10. Be honest with your social friends.
This one is hard, but it is also probably the most important tip. If you have friends who love hanging out all the time and want you to join them, just be honest. You don’t have to say, “I hate hanging out.” Instead, give a reason you would prefer to be alone. Tell them that you would prefer to catch up on your favorite TV show or finish the great game you started playing . Whatever you do, don’t lie. Faking plans is never a good idea, for a multitude of reasons. First of all, you might get caught in the lie. Lying has the potential to sabotage friendships, and even though you may not want to be around them constantly, you still appreciate your pals. Secondly, it doesn’t really help you in the future. Being honest allows people to understand how you feel. If they are your true friends, they will accept you for the antisocial being you are and won’t force any unwanted social interaction on you.
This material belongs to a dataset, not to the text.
Calculated properties

| Crystal | Symmetry | System | Method | Result |
|---|---|---|---|---|
| Zr2SrKF11 | Immm | - | DFT-r2SCAN | E_hull (compound itself excluded from the hull) 25 meV/atom |
| FeLiK2I6 | P2_1/c | - | r2SCAN+rVV10 | V/N 34.9 Å³ per atom |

A lot of people think that being antisocial is a curse; in actuality, it can be a blessing. Spending time by yourself holds tons of perks: you can invest in your classes, learn to crochet, and maybe even learn to talk with animals. Like anything, however, it does have a few negatives. If you decide to lock yourself in your room, make sure to check in with your loved ones and drink plenty of water. Whatever you do, make sure to be true to yourself and stay healthy.
Oh my gosh, I love this so much. Thank you for some super awesome tips!
I have a minor question how do I try to socialize with my Ambivert friend? Whenever I see them, they are more introverted than extroverted. Any advice on how to socialize a little bit?
Ambiverts are definitely hard to read sometimes. I would recommend just trying to see what mood they are in day to day. If all else fails, don’t hesitate to ask them if they want to socialize! I’m sure they will appreciate your willingness to talk regardless.
Thanks! I was able to socialize with him just fine! This was a good article by the way!